Even more recently, police in Charlton, Mass. arrested two men they allege stole scrap metal from a railroad year, according to the Telegram & Gazette.
Scrap metal thieves like these guys are on the hunt for stainless steel, aluminum, brass, nickel, bronze, zinc, copper and scrap iron – metals they can sell to scrap metal dealers to make a fast buck. The price for scrap metal varies, but copper can bring in $2 to $4 per pound. The dealers, who typically don’t ask questions, then resell the scrap metal for a profit.
Thieves often steal copper from gutters, flashings, downspouts, water lines and electrical wiring from construction sites as well as industrial and commercial buildings — and they also steal copper coils and pipes that connect air conditioning units to HVAC systems. Sometimes they’re even brazen enough to steal the entire air conditioning unit, which weighs about 130 pounds.

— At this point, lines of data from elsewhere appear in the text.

Simulation summary

Within GGA-PBE, a free-standing 2D crystal of MnSiS3 (in the unit cell of ZnSiS3) (remark: doubtful) is found to have an E_vac − E_F of 4.80 eV.

Within PBE+D3(BJ), ordered HfS1.75Se0.25 (#156) ((0001)-plane biaxial strain: -2.25%) is found to have a m_h* (harmonic average over directions) of 0.312 m_0, an E_strain of 11.88 meV/atom and a direction-averaged in-plane stress σ_ip (positive for tension) of -3.993 GPa.

ordered Si0.5Ge0.25Sn0.25 (#156) was studied in GGA-PBE, where its DOS near E_F (about ±0.2 eV) equals 0.103 states/eV per atom.

Within PET-OMat-S (machine-learned potential), ordered W0.25Mo0.75N (#12) is found to have an E_f of -0.43 eV per atom.

Na2LiF3 (P-3m1) (-1% biaxial strain in the (0001) plane) was studied in GGA-PBE, where its E_strain equals 1.081 meV/atom and its direction-averaged in-plane stress σ_ip (positive for tension) equals -1.096 GPa.

Ga2AlPAs2 (Imm2) (+1% biaxial strain in the (001) plane) was studied in HSE06@PBE, where its calculated E_g^dir equals 1.738 eV.

Within LDA, CdHgZnTe3 (cadmium mercury zinc telluride) (#44) is found to have an atomic volume of 31.2 Å3/atom.

InAlS3 (indium aluminum sulfide) (#155) was studied in MACE-MPA-0 (machine-learned potential), where its E_f equals -0.73 eV per atom.

Within GGA-PBEsol, orthorhombic beta-LiAlO2 is found to have a calculated VBM–CBM gap of 4.93 eV.

Within HSE06@PBE, In2GaAl3P2N4 (#1) ((001)-plane biaxial strain: +1.2%) is found to have a calculated VBM–CBM gap of 2.19 eV.

Within GGA-PBE, CrFeB2 (chromium iron boride) (#109) (-1% [110] uniaxial strain) is found to have a calculated VBM–CBM gap of 0.00 eV.

Within HSE06@PBE, ordered Ge1.5Si1.5N4 (#9) is found to have a calculated E_g^dir of 4.701 eV.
Simulation summary

* Cr4RuW (space group F-43m, No. 216), recoil-free γ-ray resonance absorption by ruthenium-99: DFT (r2SCAN) isomer shift against Ru metal (Ru) -0.06 mm/s, quadrupole coupling (Ru) 0.00 mm/s
* AgCl4Rh (space group C2/m, No. 12): r2SCAN+rVV10 electron mass (along b) 0.69 m_e, electron mass (along a) 3.5 m_e
* CrCuNi6 (space group P4/mmm, No. 123): DFT (r2SCAN) absorption of a small sphere in water (400 to 700 nm) 11 μm²/μm³, absorption of a small sphere in water (700 to 1350 nm) 2.7 μm²/μm³
* Ir2MgNb (space group I4/mmm, No. 139): DFT (r2SCAN) resistivity times mean free path along worst axis 119 ×10⁻¹⁶ Ω m²
* FeB-type NiY: DFT (r2SCAN) nearest neighbours (Ni–Ni) 2.47 Å, nearest neighbours (Y–Ni) 2.87 Å
* zinc-blende CoO (space group F-43m): r2SCAN+U mean Bader charge (Co) 1.29 e, mean Bader charge (O) -1.29 e
* scheelite-type F4LiLu: hybrid DFT (HSE06) calculated band gap 10.1 eV [observed: band gap 10.4 eV (scheelite, single crystal)]
* AgSn5Te6 (space group C2/m, No. 12): r2SCAN+rVV10 elastic constant (C11) 77.2 GPa, elastic constant (C12) 32.8 GPa, elastic constant (C13) 41.5 GPa, elastic constant (C22) 73.0 GPa, elastic constant (C23) 39.4 GPa, elastic constant (C33) 67.0 GPa
* AgGeInTe4 (space group I-4, No. 82): r2SCAN+rVV10 bulk over shear modulus 1.92, longitudinal sound speed 3.05 km/s, transverse sound speed 1.69 km/s, mean sound speed 1.88 km/s, Debye temperature 176 K, minimum lattice thermal conductivity 0.35 W/(m K)
* Ga3Ge (space group Pm-3m, No. 221): DFT (r2SCAN) field gradient Vzz (Ga) 0.16 ×10²¹ V/m², field gradient's asymmetry (Ga) 0.00, quadrupole coupling size (Ga) 0.659 MHz, highest NQR line (Ga) 0.330 MHz, field gradient Vzz (Ge) 0.00 ×10²¹ V/m²
* BaPtAuSn2 (space group P4/nmm): DFT (r2SCAN) unscreened plasma energy of free electrons 4.71 eV, least unscreened plasma energy over polarisations 3.76 eV, lowest plasmon 11.16 eV, plasmonic quality −ε1/ε2 at 633 nm 0.61, sunlight absorbed by an opaque piece 39 %, daylight through a 10 nm film 34 %
* MnPaRbS3 (space group Cmcm, No. 63): r2SCAN+rVV10 mean Bader charge (Rb) 0.83 e, mean Bader charge (Mn) 0.90 e, mean Bader charge (Pa) 2.06 e, mean Bader charge (S) -1.26 e
* Al16Co7Zr6 (space group Fm-3m, No. 225): DFT (r2SCAN) states at the Fermi level per eV per atom of its element (Zr 4d) 0.71, states at the Fermi level per eV per atom of its element (Co 3d) 0.69, states at the Fermi level per eV per atom of its element (Al 3p) 0.20
* C11H18O3S2 (space group P2_1, No. 4): r2SCAN+rVV10 mean electron effective mass 1.90 electron masses
* Al6LaY2 (space group P6/mmm, No. 191): DFT (r2SCAN) interband ε2 (3 eV) 16, interband ε2 (5 eV) 7.9
* Fe2O9Sr3Te (space group P-3m1, No. 164): r2SCAN+U distance to the next valence band of its spin 0.00 eV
Calculated properties

crystal & symmetry & system & measured & functional & remark & result \\
\hline
CdBeGeO4 & I-4, No. 82 & aluminum-for-beryllium substitution (AlBe), 1 out of 5 & - & GGA-PBEsol & - & theoretical maximum gap around the Fermi energy 2.223 eV; theoretical HOMO-LUMO gap 0.000 eV \\
Mg2CrCo3S8 & R-3m & - & - & r2SCAN+rVV10 & not the ground state & theoretical maximum gap around the Fermi energy 1.024 eV; theoretical HOMO-LUMO gap 1.024 eV \\
CrNaSe2 & P-3m1, No. 164 & neutral vacant selenium site (VSe), 36-site supercell & - & HSE & doubtful & theoretical maximum gap around the Fermi energy 0.518 eV; theoretical HOMO-LUMO gap 0.518 eV \\
pyrochlore calcium pyroniobate & - & silver-for-calcium substitution (AgCa), 1 out of 8 & undoped Ca2Nb2O7 (phase not stated): band gap 4.3 eV (powder) & evGW0@r2SCAN & doubtful & theoretical maximum gap around the Fermi energy 2.175 eV \\
Ga5P3As2 & Imm2, No. 44 & neutral vacant phosphorus site (VP) (site 2 of 2), 50-site supercell & undoped GaAs0.4P0.6 (alloy, F-43m): band gap 2.1 eV (300 K) & AK13 & doubtful & theoretical maximum gap around the Fermi energy 0.764 eV \\
In7P5As2 & I-4m2 & Pb substituting for In (site 2 of 4), 1 in 14 & - & HSE & - & theoretical maximum gap around the Fermi energy 0.454 eV; theoretical HOMO-LUMO gap 0.000 eV \\
SnGe3Si2N8 & C2/m, No. 12 & - & - & B1WC & - & theoretical maximum gap around the Fermi energy 2.995 eV; theoretical HOMO-LUMO gap 2.995 eV \\
BiLiCs2Cl6 & Fm-3m, No. 225 & - & - & r²SCAN & - & theoretical maximum gap around the Fermi energy 4.076 eV; theoretical HOMO-LUMO gap 4.076 eV \\
GeNO2 & Pm, No. 6 & - & - & HSE06+D3(BJ) & - & theoretical maximum gap around the Fermi energy 5.468 eV; theoretical HOMO-LUMO gap 5.468 eV \\
CsAgSe4 & P212121 & neutral Se vacancy (next to 1 Ag and 1 Se), 24-atom cell & undoped CsAgSe4 (P212121): band gap 1.63 eV (optical diffuse reflectance) & DD-RSH-CAM & - & theoretical maximum gap around the Fermi energy 2.171 eV; theoretical HOMO-LUMO gap 2.171 eV \\
NaKGeO3 & Pna21, No. 33 & neutral vacant germanium site (VGe), 48-site supercell & - & PBE0 & doubtful & theoretical maximum gap around the Fermi energy 2.706 eV \\
BiAgF4 & I41md, No. 109 & lead-for-bismuth substitution (PbBi), 1 out of 4 & - & r²SCAN & - & theoretical maximum gap around the Fermi energy 3.307 eV; theoretical HOMO-LUMO gap 0.000 eV \\
ZnWO4 & P2/c & Sn substituting for Zn, 1 in 4 & - & HSE & - & theoretical maximum gap around the Fermi energy 2.187 eV; theoretical HOMO-LUMO gap 2.033 eV \\
In3Sc2Y3N8 & Cm, No. 8 & zirconium-for-scandium substitution (ZrSc) (site 2 of 2), 1 out of 4 & - & vdW-DF3-opt2 & - & theoretical maximum gap around the Fermi energy 0.870 eV; theoretical HOMO-LUMO gap 0.000 eV \\
Ga8TeSe5S2 & P3m1, No. 156 & neutral vacant selenium site (VSe) (site 1 of 5), 48-site supercell & - & SCAN0 & - & theoretical maximum gap around the Fermi energy 1.554 eV; theoretical HOMO-LUMO gap 1.554 eV \\
kesterite-type copper zinc germanium sulfide & - & - & band gap 2.25 eV (single crystal, spectroscopic ellipsometry at room temperature) & Hartree-Fock & - & theoretical maximum gap around the Fermi energy 9.396 eV; theoretical HOMO-LUMO gap 9.396 eV \\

So, if you’re a business owner, you have to protect your property from criminals trying to get rich quick by stealing your scrap metal.
Here are some tips to help you reduce your risk:
- Install business security systems, video surveillance systems and motion-activated lights to help you cut down reduce the risks of metal theft.
- Store your scrap metal in a locked building. Remember: out of sight, out of mind. If you don’t have a shed or other structure, be sure the area where you keep the scrap metal is well lit.
- Install a 7-foot tall security fence with locking gates around your property — use a fence with barbed wired on top if it’s allowed in your town.
- Post signs indicating your property is protected by a security system and warn potential thieves of the consequences if they’re caught.
- Don’t make it easy for thieves to get onto the roof to strip your air conditioning unit — remove all ladders, dumpsters, scaffolding or anything else they can use to climb onto the roof.
- Trim shrubbery or get rid of it altogether so the criminals won’t have a place to hide, or increase exterior lighting and protect fixtures (such as AC units) with locked metal cages.
- Put the name of your company on items thieves are targeting using paint, or decals that are hard to remove. You can also engrave your company’s name on the metal. “Etching deters thieves from stealing the parts (if the thieves know the metal is marked), deters scrap metal dealers from receiving stolen parts (if the scrap metal dealers know the metal is marked), and provides a tracking mechanism for catching thieves who try to sell etched property or scrap metal dealers who receive it,” according to the U.S. Department of Justice.
- Create a detailed list of the equipment and bulk metal (if applicable) and include photos to give to your insurance agent as well as police – who can notify local scrap metal dealers – in the event of scrap metal theft.
- Report the theft at ScrapTheftAlert.com, an online tool for law enforcement set up by the scrap recycling industry to let the industry know about significant thefts of scrap metal in the US and Canada.